In the Commons, live poetry readings took place between classes. It seemed as if everyone was talking about International Women’s Day. Every professor focused their lecture around it, and many of my friends’ host parents gave them small presents or chocolate to celebrate. During one of my class breaks, I went to a cafe with some friends and our waiter congratulated us on “our day.” The city was buzzing with excitement. I had never experienced anything like it in the United States.
After talking about International Women’s Day with my host parents, I realized why there is such a drastic difference between the way it is celebrated in the U.S. and here in Chile. In Chile, women are severely disadvantaged compared to their male counterparts. There is a giant stigma against women due to the conservative, Catholic history of the country. Women are expected to stay at home, cook, clean, and take after the family. While divorce is technically legal in Chile, the law wasn’t passed until 2004, and divorced women are still looked down upon. For this reason, International Women’s Day is a huge milestone— not just because it celebrates the advancement of women’s rights, but because it acknowledges how much further there is to go.
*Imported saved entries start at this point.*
- Co3Fe5 in Cmmm, no. 65, (0 1 0) surface: ML-RPBE RPBE adsorption energy of O -0.64 eV
- CaF2(110) (Fm-3m)/Ge(100) (Fd-3m) heterojunction: ML-r2SCAN+rVV10 with HSE06 band edges valence-band edge of CaF2 above that of Ge -6.03 eV
- bilayer Ag2BrF(H2O): ML-r2SCAN+rVV10 (remark: this method failed a lab check) W_sep 0.571 J/m2
- P4/mmm NbIr(100) on P42/mnm MoO2(101): ML-r2SCAN+rVV10 (remark: this method failed a lab check) ideal work of separation 3.91 J/m2
- SrMg2Bi2 in P-3m1, B on Sr's site: ML-DD-RSH-CAM (remark: further charges may be stable) (0/−) defect level above the top of the valence band 0.60 eV
- Ni4Y3Ca3 in Amm2, no. 38: ML-r2SCAN meta-GGA plasma frequency 2.28 eV
- CdBaGeTe4 in Ama2, no. 40, (1 1 0) surface: ML-r2SCAN meta-GGA surface energy 0.27 J/m2
- Pm-3m PrCd(111) on P21/c Ca3WO6(10-1): ML-r2SCAN+rVV10 with HSE06 band edges (remark: this method failed a lab check; 4f levels left out) φBn 0.32 eV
Predictions of a model fitted to DFT for materials that may not exist.

Sr5Ge3 on AlN(0001)
functional: ML-r2SCAN
interface energy: 1.62 J/m²

NbAl₃/ZnTe(001) Schottky contact
functional: ML-r2SCAN
interface energy: 1.32 J/m²

Nb₃Pt/GaN(0001̄) Schottky contact
functional: ML-r2SCAN
interface energy: 0.90 J/m²

PtGe/diamond(001) Schottky contact
functional: ML-r2SCAN
interface energy: 4.21 J/m²

ScNiGa₂/ZnSe(110) Schottky contact
functional: ML-r2SCAN
interface energy: 0.08 J/m²

Re/6H-SiC(0001) Schottky contact
functional: ML-r2SCAN
interface energy: 1.92 J/m²

TiB/InAs(001) Schottky contact
functional: ML-r2SCAN
interface energy: 1.04 J/m²

CrB/InAs(001) Schottky contact
functional: ML-r2SCAN
interface energy: 2.07 J/m²

Sc₃RuC₄/BP(001) Schottky contact
functional: ML-r2SCAN
interface energy: 0.35 J/m²

Ti₃AlC₂/diamond(111) Schottky contact
functional: ML-r2SCAN
interface energy: 0.44 J/m²

Pt2Ga3 on AlGaN2(10-10)
functional: ML-r2SCAN
interface energy: 1.49 J/m²

YPd₃/c-BN(001) Schottky contact
functional: ML-r2SCAN
interface energy: 3.78 J/m²

Ca5Ag3 on CdTe(110)
functional: ML-r2SCAN
interface energy: -2.14 J/m²

VRh/β-Ga₂O₃(100) Schottky contact
functional: ML-r2SCAN
interface energy: 0.34 J/m²

Nb₃In/Si(111) Schottky contact
functional: ML-r2SCAN
interface energy: -0.03 J/m²

IrGe/AlN(0001̄) Schottky contact
functional: ML-r2SCAN
interface energy: 2.04 J/m²

WC/O-terminated diamond(111) Schottky contact
functional: ML-r2SCAN
interface energy: -2.44 J/m²

ZrN/GaP(001) Schottky contact
functional: ML-r2SCAN
interface energy: 1.43 J/m²

YPb₃/AlN(101̄0) Schottky contact
functional: ML-r2SCAN
interface energy: 1.22 J/m²

V₃Rh/CdTe(110) Schottky contact
functional: ML-r2SCAN
interface energy: 1.37 J/m²

V₂Ga₅/Cd₂SeTe(110) Schottky contact
functional: ML-r2SCAN
interface energy: 1.08 J/m²

CrPt₃/ZnS(001) Schottky contact
functional: ML-r2SCAN
interface energy: 1.33 J/m²

Pt₃Pb/AlAs(001) Schottky contact
functional: ML-r2SCAN
interface energy: -0.73 J/m²

TaB₂/diamond(001) Schottky contact
functional: ML-r2SCAN
interface energy: 4.09 J/m²

Ru₂P/AlN(0001̄) Schottky contact
functional: ML-r2SCAN
interface energy: 2.18 J/m²

TaGe₂/α-Ga₂O₃(0001) Schottky contact
functional: ML-r2SCAN
interface energy: 1.03 J/m²

Pd/ZnO(0001) Schottky contact
functional: ML-r2SCAN
interface energy: 1.33 J/m²

ErS/AlGaAs₂(001) Schottky contact
functional: ML-r2SCAN
interface energy: 0.18 J/m²

Zr₂Ag/Si(110) Schottky contact
functional: ML-r2SCAN
interface energy: -0.94 J/m²

LaIr₅/c-BN(110) Schottky contact
functional: ML-r2SCAN
interface energy: 3.12 J/m²

Sr₅Si₃/β-Ga₂O₃(001) Schottky contact
functional: ML-r2SCAN
interface energy: -2.48 J/m²

Er5Si3 on Si(001), with segregated P
functional: ML-r2SCAN
interface energy: 0.22 J/m²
{"compound": "Ba₂BiAlS₅", "space_group": "Cmc2₁", "method": "ML-r2SCAN+rVV10", "dE_g/dP [meV/GPa]": -20}
{"compound": "TlVPbBr₈", "space_group": "Pna2₁", "method": "ML-r2SCAN+U+rVV10", "estimated minimum direct band gap [eV]": 0.78}
{"compound": "Al(001)/CaMoO₄(001) (scheelite type) interface", "method": "ML-r2SCAN+rVV10", "remark": "this method failed a lab check", "work of adhesion Wad (at most 2γ_metal) [J m⁻²]": 0.83}
{"compound": "Nb₂GaC(0001) (P6₃/mmc) covered by InBi(001) (P4/nmm)", "method": "ML-r2SCAN+rVV10", "ΔΦ (InBi relative to Nb₂GaC) [eV]": -0.38}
Learned estimates of DFT results for materials that may not exist (not first-principles results).

According to ML-r²SCAN with HSE06 band edges, Lu5Si3 deposited on GaAs(001) (remark: this method failed a lab check) has an electron barrier of 0.3 eV.

According to ML-r²SCAN with HSE06 band edges, NiAs deposited on Ge(110) (remark: this method failed a lab check) has an electron barrier of 0.6 eV.

According to ML-r²SCAN with HSE06 band edges, NiAs on AlN(0001) (remark: this method failed a lab check) has an electron barrier of 2.2 eV.

At the ML-r²SCAN with HSE06 band edges level, VPt2 on InP(001) (remark: this method failed a lab check) shows an electron barrier of 0.4 eV.

At the ML-r²SCAN with HSE06 band edges level, Ti3Pt deposited on β-Ga2O3(100) (remark: this method failed a lab check) shows an electron barrier of 0.1 eV.

According to ML-r²SCAN with HSE06 band edges, LaSn3 on InGaAs2(001) (remark: this method failed a lab check) has an electron barrier of -0.4 eV.

According to ML-r²SCAN with HSE06 band edges, Zn deposited on GaN(0001) (remark: this method failed a lab check) has an electron barrier of 1.0 eV.

At the ML-r²SCAN with HSE06 band edges level, NiBi2 deposited on Ge(110) (remark: this method failed a lab check) shows an electron barrier of 0.6 eV.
hexagonal La3MgAlS7 in P63 was studied in ML-r2SCAN, where its electronic dielectric constant equals 5.91. monoclinic SrAgScSe3 in P21/m was studied in ML-r²SCAN and r²SCAN+rVV10, where its electronic dielectric constant equals 7.29. GdNiSb in F-43m was studied in ML-HSE06, where its electronic dielectric constant equals 16.0. Within ML-r2SCAN, tetragonal Bi2Si2S7 in P42/mnm is found to have an ion-clamped dielectric constant (r²SCAN) of 6.95. triclinic CuBe2AlTe4 in P-1 was studied in ML-r²SCAN and r²SCAN+rVV10, where its electronic dielectric constant equals 7.68. Within ML-HSE06, triclinic Cs2Se2O7 in P-1 is found to have an electronic dielectric constant of 2.40. rhombohedral AgRhSe2 in R-3m was studied in ML-r2SCAN, where its electronic dielectric constant equals 13.8. Within ML-HSE06, monoclinic Na2CuW2O8 in P21 is found to have an electronic dielectric constant of 3.75. orthorhombic CaCd2O3 in Cmcm was studied in ML-r2SCAN, where its ion-clamped dielectric constant (r²SCAN) equals 4.25. Within ML-r2SCAN, Ba3Ti2ZrO9 in P-3m1 is found to have an electronic dielectric constant of 5.39. tetragonal BiAgSnF6 in P42nm was studied in ML-HSE06, where its electronic dielectric constant equals 2.89. rhombohedral Sr3Sb2O8 in R-3m was studied in ML-r2SCAN, where its electronic dielectric constant equals 3.29.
CdH₅C₂SBr₃O₅ (Cm, monoclinic) | ML-r2SCAN and r2SCAN+rVV10 | ε(0): 5.62
InCr₂W₂O₃F₉ (R32, rhombohedral) | ML-DFT-r2SCAN | ε(0): 11.4
Y₄MgS₇ (Cm, monoclinic) | ML-DFT-r2SCAN | ε(0): 26.9
NaCaFeF₆ (P321, trigonal) | ML-r2SCAN+U+rVV10 and HSE06 | ε(0): 6.6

Properties predicted by machine learning for possibly hypothetical materials:

compound	functional	remark	n-type SBH [eV]
Lu(0001) [P6₃/mmc]/KLuS₂(0001) [R3̄m] contact	ML-r2SCAN+rVV10 with HSE06 band edges	this method failed a lab check	3.09
Pm-3m SrHg(100) on I41/amd TiO2(101)	ML-r2SCAN+rVV10 with HSE06 band edges	this method failed a lab check	0.03
Fm-3m Cu(100) on R-3c IrF3(01-12)	ML-r2SCAN+rVV10 with HSE06 band edges	this method failed a lab check	2.29
PaN(100) [Fm3̄m]/HgCdTe₂(001) [P4̄m2] [zincblende (100)] contact	ML-r2SCAN+rVV10 with HSE06 band edges	this method failed a lab check	-0.36
Im-3m W(110) on R-3m Ba3P2O8(0001)	ML-r2SCAN+rVV10 with HSE06 band edges	this method failed a lab check	4.15
Cu(111) [Fm3̄m]/SnO₂(110) [P4₂/mnm] contact	ML-r2SCAN+rVV10 with HSE06 band edges	this method failed a lab check	-0.12
FeRh(110) [Pm3̄m]/BP(110) [F4̄3m] contact	ML-r2SCAN+rVV10 with HSE06 band edges	this method failed a lab check	1.23
RuO₂(101) [P4₂/mnm]/AlPO₄(0001) [P3₁21] contact	ML-r2SCAN+rVV10 with HSE06 band edges	this method failed a lab check	4.33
Crystal; Symmetry; Case; Method; Remark; Formation energy with Fermi level in mid gap [eV]
Gd2Zr2O7; No. 38; interstitial oxygen (O_i), growth conditions giving the lowest defect formation energy; ML-r2SCAN with HSE06 band edges; further charges may be stable; -0.12
CuBSe2; No. 122; palladium substituting for boron (PdB), growth conditions giving the lowest defect formation energy; ML-r2SCAN with HSE06 band edges; further charges may be stable; 1.12
Mg2HgCdSe4; No. 121; hydrogen interstitial defect (H_i), growth conditions giving the lowest defect formation energy; ML-r2SCAN+rVV10 with HSE06 band edges; further charges may be stable; 1.23
HgS; No. 154; interstitial mercury (Hg_i), growth conditions giving the lowest defect formation energy; ML-r2SCAN+rVV10 with HSE06 band edges; further charges may be stable; 1.36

Properties predicted by machine learning for known or invented materials.

[ML-r2SCAN] tetragonal SrPaO2N (No. 140): hole DOS effective mass = 1.8 m₀
[ML-r²SCAN+rVV10] monoclinic Ba3Zn2Bi4 (No. 12): total DOS at the Fermi energy calculated with SOC = 0.26 per eV per atom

| crystal | space group | functional | result |
|---|---|---|---|
| monoclinic C5H14AsBiO4 | P21 | ML-r2SCAN+rVV10 | hole effective mass m_p* 3.18 m₀ |
| monoclinic La2C3Se | C2/m | ML-r²SCAN | formation energy per atom -0.89 eV/atom |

Little did I know that later in the day, I would experience a reminder firsthand. After leaving a club in the evening, I was sexually harassed by a stranger as I walked home with my friends. Thankfully, I was able to get out of the situation quickly and safely— but it was a stark reminder to me that our work is not done in fighting for male and female rights and equality. It was also a wake-up call that sexual abuse and harassment happen all over the world, in every environment— at fraternity parties, on the streets, in the workplace, and even within relationships. The most we can do is call attention to the situation and demand every day for equality.
Experiencing International Women’s Day in Chile gave me hope that the world is heading in a positive direction. Feeling the energy on the streets and seeing the smiles of other women as they walked by made me realize that if every day were treated as International Women’s Day, we would see huge strides in female equality.